*HOW TO COMPLETE THIS TASK*: Count every line in the following listing that contains "PBEsol", then report that count with nothing added.

*RECORDS PROVIDED*:

==*==

DFT results

crystal	space group	case	theory	remark	result	experiment
Ta3TiMo2	P4/mmm	-	DFT (PBEsol)	-	elastic constant C33 297.0 GPa; elastic constant C44 56.26 GPa; Drude plasma energy (mean over directions) 6.076 eV; Drude plasma energy (in the basal plane) 6.791 eV; Drude plasma energy (along c) 4.303 eV; resistivity times mean free path, ρλ (mean over directions) 6.643 10⁻¹⁶ Ω m²	-
AgMgInS3	Cm	-	r2SCAN meta-GGA	doubtful	hole mass (harmonic mean over directions) 1.138 m_e	-
Ti3MoRu4	P4/mmm	-	DFT (PBEsol)	-	energy of formation -0.50 eV per atom	-
ordered In0.4Ga0.6As0.8Sb0.2	R3m	under biaxial strain of +1% in the (0001) plane	HSE06 hybrid DFT	-	volume 26.8 Å³ per atom	-
Mg2Sc3Ag	P4/mmm	-	PET-OMat-S (machine-learned potential)	-	volume 22.1 Å³ per atom	-
Zr4AsC2S	P-6m2	-	revTPSS	-	volume 15.8 Å³ per atom	-
MoFe3Si2	P4/mmm	uniaxial strain ∥ [001]: -0.8%	DFT (PBEsol)	-	density of states within about 0.2 eV of the Fermi level 0.537 states/eV per atom; energy relative to the unstrained cell 0.654 meV/atom; uniaxial stress, positive in tension -2.595 GPa	-
Hf2Ti3Ir	R-3m	-	HISS	-	density of states within about 0.2 eV of the Fermi level 0.844 states/eV per atom	-
Au2GeSTe2	P3m1	-	DFT-LDA	-	volume 21.1 Å³ per atom	-
ordered Zn0.5Hg0.5PbO3	R3	-	r2SCAN meta-GGA	-	volume 13.3 Å³ per atom	-
CaPbC4N4S4	C2	-	SCAN	doubtful: it includes the strain energy of another functional's geometry	energy of formation -0.28 eV per atom	-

==*==

*WRITTEN ANSWER*: 3